Description: Remove executable recursively for all files

    Command: chmod -x $(find . -type f)
Description: List files with permissions number

    Command: ls -l | awk '{k=0;for(i=0;i<=8;i++)k+=((substr($1,i+2,1)~/[rwx]/) *2^(8-i));if(k)printf("%0o ",k);print}'
Description: Output primary terminal colors

    Command: for i in {0..16}; do echo -e "\e[38;05;${i}m\\\e[38;05;${i}m"; done | column -c 80 -s '  '; echo -e "\e[m"
Description: NPM list with top-level only

    Command: npm list --depth=0 2>/dev/null
Description: Show active connections

    Command: netstat -tn 2>/dev/null | grep :80 | awk '{print $5}' | sed -e 's/::ffff://' |cut -d: -f1 | sort | uniq -c | sort -rn | head
1 comments

While we're here sharing random cli-fu, you might like `find`'s native ability to spawn processes. Check out the `-exec` flag:

    find . -type f -exec chmod -x {} \+
This is more correct than the previous poster's approach, because it will work with files that contain space characters, while the previous poster's version breaks in this situation.

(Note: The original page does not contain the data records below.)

Relaxed structures: Al2O3

Films of Al2O3 with (001) faces were cut to different thicknesses. Each has the bulk's composition, and bare surfaces. The in-plane lattice was held at the bulk's, and all atoms relaxed.

Al2O3 (C2/m), relaxed in PBEsol (GPAW):
{"group": "C2/m", "cell": {"a": 11.854, "b": 2.93, "c": 5.656, "beta": 104.06}, "sites": [["Al", "4i", 0.091, 0, 0.7964], ["Al", "4i", 0.1581, 0.5, 0.3176], ["O", "4i", 0.0048, 0.5, 0.7432], ["O", "4i", 0.1622, 0, 0.11], ["O", "4i", 0.1732, 0, 0.5654]]}

The (001) surface of Al2O3 (C2/m), 5.5 Å film, relaxed in PBEsol (GPAW):
10
Lattice="2.9303 0 0 -1.4652 5.9274 0 0 0 17.7483" pbc="T T F"
O 0 1.543 6.722
O 0 4.792 6.968
Al 1.465 5.838 7.282
Al 0 3.022 7.606
O 1.465 3.117 8.638
O 0 0.058 9.11
Al 1.465 0.153 10.142
Al 1.465 3.265 10.467
O 0 4.311 10.781
O 1.465 1.633 11.026

The (001) surface of Al2O3 (C2/m), 10.9 Å film, relaxed in PBEsol (GPAW):
20
Lattice="2.9303 0 0 -1.4652 5.9274 0 0 0 23.2157" pbc="T T F"
O 0 1.448 6.631
O 0 4.797 7.143
Al 0 2.954 7.453
Al 1.465 5.866 7.478
O 1.465 2.903 8.464
O 0 0.279 9.311
Al 1.465 3.271 10.167
O 0 4.204 10.369
Al 1.465 0.129 10.478
O 1.465 1.868 11.262
O 1.465 5.859 11.953
Al 0 1.671 12.738
O 0 3.522 12.846
Al 1.465 4.456 13.049
O 1.465 1.52 13.904
O 1.465 4.824 14.752
Al 1.465 1.861 15.738
Al 0 4.773 15.763
O 0 2.93 16.073
O 1.465 0.351 16.584

The (001) surface of Al2O3 (C2/m), 16.4 Å film, relaxed in PBEsol (GPAW):
30
Lattice="2.9303 0 0 -1.4652 5.9274 0 0 0 28.6832" pbc="T T F"
O 0 1.446 6.632
O 0 4.798 7.14
Al 0 2.956 7.445
Al 1.465 5.865 7.482
O 1.465 2.908 8.455
O 0 0.264 9.317
Al 1.465 3.29 10.153
O 0 4.19 10.384
Al 1.465 0.102 10.493
O 1.465 1.884 11.241
O 1.465 5.845 11.936
Al 0 1.701 12.63
O 0 3.566 12.941
Al 1.465 4.544 13.199
O 1.465 1.389 13.761
O 1.465 4.962 14.922
Al 1.465 1.807 15.484
O 0 2.784 15.742
Al 0 4.65 16.053
O 1.465 0.506 16.747
O 1.465 4.467 17.442
Al 0 0.321 18.19
O 0 2.161 18.299
Al 1.465 3.061 18.53
O 1.465 0.159 19.366
O 1.465 3.442 20.228
Al 1.465 0.486 21.201
Al 0 3.395 21.238
O 0 1.553 21.543
O 0 4.905 22.051

The (001) surface of Al2O3 (C2/m), 21.9 Å film, relaxed in PBEsol (GPAW):
40
Lattice="2.9303 0 0 -1.4652 5.9274 0 0 0 34.1506" pbc="T T F"
O 0 1.445 6.622
O 0 4.797 7.129
Al 0 2.955 7.434
Al 1.465 5.864 7.472
O 1.465 2.909 8.444
O 0 0.261 9.308
Al 1.465 3.29 10.142
O 0 4.188 10.375
Al 1.465 0.099 10.485
O 1.465 1.883 11.228
O 1.465 5.844 11.928
Al 0 1.702 12.614
O 0 3.567 12.935
Al 1.465 4.546 13.199
O 1.465 1.388 13.744
O 1.465 4.948 14.926
Al 1.465 1.819 15.46
O 0 2.768 15.744
Al 0 4.618 16.066
O 1.465 0.523 16.722
O 1.465 4.452 17.429
Al 0 0.357 18.085
O 0 2.207 18.406
Al 1.465 3.156 18.69
O 1.465 0.026 19.224
O 1.465 3.587 20.407
Al 1.465 0.429 20.952
O 0 1.407 21.216
Al 0 3.273 21.536
O 0 5.059 22.223
O 1.465 3.092 22.922
Al 1.465 4.876 23.666
O 0 0.787 23.775
Al 1.465 1.685 24.009
O 0 4.714 24.843
O 1.465 2.066 25.707
Al 0 2.019 26.717
Al 0 5.038 26.679
O 0 0.178 27.022
O 0 3.53 27.529

Relaxed structures: AuBiO2

In AuBiO2, every Bi atom was replaced by As, Y, In or Sb. Each began in the structure of AuBiO2, and the atoms and the lattice relaxed within its symmetry.

AuBiO2 (C2/m), relaxed in PBEsol (VASP):
{"group": "C2/m", "cell": {"a": 12.049, "b": 3.6, "c": 6.627, "beta": 99.69}, "sites": [["Au", "2a", 0, 0, 0], ["Au", "2d", 0, 0.5, 0.5], ["Bi", "4i", 0.2331, 0, 0.7401], ["O", "4i", 0.1653, 0.5, 0.5078], ["O", "4i", 0.166, 0, 0.1113]]}

AuYO2 (R-3m), relaxed in PBEsol (VASP):
{"group": "R-3m", "cell": {"a": 3.533, "c": 17.948}, "sites": [["Au", "3a", 0, 0, 0], ["O", "6c", 0, 0, 0.1118], ["Y", "3b", 0, 0, 0.5]]}

AuYO2 (C2/m), held on the lattice of AuBiO2, relaxed in PBEsol (VASP):
{"group": "C2/m", "cell": {"a": 6.627, "b": 3.6, "c": 6.368, "beta": 111.17}, "sites": [["Au", "2a", 0, 0, 0], ["O", "4i", 0.1127, 0, 0.341], ["Y", "2d", 0, 0.5, 0.5]]}

Relaxed point defects in FeSi (Pm-3m)

Each is one defect in a periodic cell, named by the atoms that it adds and removes. Nearby atoms may have rearranged, and its site needn't be the most stable one. Unless it was free, the lattice is the bulk crystal's, which may come from another functional.

P in place of one Fe atom (Fe31PSi32), relaxed in PBEsol:
64
Lattice="5.4626 -5.4626 -5.4626 5.4626 5.4626 -5.4626 5.4626 5.4626 5.4626" pbc="T T T"
Si 9.559 1.365 -6.839
Fe 5.468 -0.056 -5.459
Fe 8.2 -0.004 -5.477
Fe 8.191 2.726 -5.466
Fe 10.913 2.736 -5.468
Fe 5.486 -2.82 -5.441
Si 6.838 -1.356 -4.089
Si 6.831 1.337 -4.097
Si 9.559 1.359 -4.115
Si 9.551 4.095 -4.099
Si 12.275 4.095 -4.104
Si 6.884 3.985 -4.043
Fe 5.486 5.485 -2.821
Fe 5.46 -2.714 -2.715
Fe 5.451 -0.004 -2.728
Fe 8.189 0 -2.739
Fe 5.461 2.726 -2.737
Fe 8.21 2.711 -2.718
Fe 10.924 2.727 -2.738
Fe 10.922 5.449 -2.728
Fe 8.213 5.458 -2.715
Fe 13.653 5.46 -2.737
Si 4.073 -1.353 -1.354
Si 6.818 -1.355 -1.356
Si 9.544 1.334 -1.384
Si 4.088 1.365 -1.369
Si 6.813 1.359 -1.369
Si 4.111 4.109 -1.393
Si 6.829 4.095 -1.377
Si 9.574 4.071 -1.354
Si 12.291 4.087 -1.369
Si 6.838 6.837 -1.357
Si 9.572 6.817 -1.356
Si 12.286 6.811 -1.369
Fe 5.468 5.466 -0.057
Fe 2.644 0.022 0.021
Fe 5.408 0.004 0.003
Fe 8.114 -0.001 -0.002
Fe 2.75 2.748 -0.005
Fe 5.46 2.736 -0.015
Fe 8.19 2.727 -0.004
Fe 8.2 5.449 -0.005
Fe 10.925 8.112 -0.002
Fe 8.189 8.187 0
P 0.21 0.208 0.207
Si 6.824 4.095 1.348
Si 6.83 6.829 1.336
Si 9.544 9.542 1.333
Si 4.108 1.374 1.373
Si 6.801 1.366 1.365
Si 9.449 1.42 1.419
Si 4.11 4.108 1.353
Si 9.559 4.087 1.364
Si 9.559 6.811 1.359
Si 1.523 1.521 1.521
Fe 5.463 5.461 2.649
Fe 5.465 2.725 2.724
Fe 8.176 2.746 2.745
Fe 8.191 5.46 2.725
Fe 8.21 8.208 2.711
Fe 2.787 2.785 2.784
Si 6.884 6.882 3.984
Si 6.798 4.08 4.079
Si 4.166 4.164 4.163

P in place of one Si atom (Fe32PSi31), relaxed in PBEsol:
64
Lattice="5.4626 -5.4626 -5.4626 5.4626 5.4626 -5.4626 5.4626 5.4626 5.4626" pbc="T T T"
Fe 8.199 0 -8.19
Si 6.832 -1.367 -6.823
Si 6.832 1.368 -6.827
Si 9.567 1.368 -6.83
Fe 5.464 0.001 -5.463
Fe 8.2 0.001 -5.463
Fe 5.464 2.735 -5.463
Fe 8.2 2.735 -5.463
Fe 10.927 2.736 -5.462
Fe 5.486 -2.748 -5.442
Si 4.104 -1.367 -4.096
Si 6.832 -1.332 -4.095
Si 4.101 1.368 -4.095
Si 6.832 1.368 -4.095
Si 9.563 1.368 -4.095
Si 4.104 4.103 -4.096
Si 6.832 4.068 -4.096
Si 9.56 4.103 -4.096
Si 12.295 4.099 -4.095
Fe 2.736 -2.727 -2.728
Fe 5.485 -2.748 -2.749
Fe 2.738 0 -2.729
Fe 5.464 0.001 -2.728
Fe 8.2 0.001 -2.727
Fe 2.738 2.736 -2.729
Fe 5.464 2.735 -2.728
Fe 8.2 2.735 -2.727
Fe 10.927 2.736 -2.729
Fe 5.486 5.484 -2.749
Fe 8.179 5.484 -2.749
Fe 10.928 5.462 -2.728
Si 1.37 -1.36 -1.361
Si 4.101 -1.363 -1.364
Si 6.832 -1.367 -1.368
Si 4.097 1.368 -1.361
Si 6.832 1.368 -1.364
Si 9.567 1.368 -1.361
Si 4.101 4.099 -1.364
Si 6.832 4.103 -1.368
Si 9.563 4.099 -1.364
Si 9.56 6.83 -1.368
Si 6.832 6.83 -1.333
Fe 0.023 0.021 0.02
Fe 2.716 0.021 0.02
Fe 5.465 0 -0.001
Fe 8.199 0 -0.001
Fe 2.716 2.714 0.02
Fe 5.465 2.736 -0.001
Fe 8.199 2.736 -0.001
Fe 5.464 5.462 0
Fe 8.2 5.462 0
Fe 8.2 8.198 0
P 1.37 1.368 1.367
Si 4.132 1.368 1.367
Si 6.832 1.368 1.367
Si 9.532 1.368 1.367
Si 4.097 4.096 1.367
Si 6.832 4.099 1.367
Si 6.832 6.83 1.367
Fe 2.716 2.714 2.713
Fe 5.465 2.736 2.735
Fe 5.464 5.462 2.734
Si 4.101 4.099 4.098
Si 6.832 6.83 4.067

Another approach that works is

  find . type f -print0 | xargs -0 chmod -x
although find's built-in -exec can be easier to use than xargs for constructing some kinds of command lines.
You probably want a -r with that xargs. -r makes it exit without executing the command line if stdin is empty.
I totally forgot about the case where find gives no output.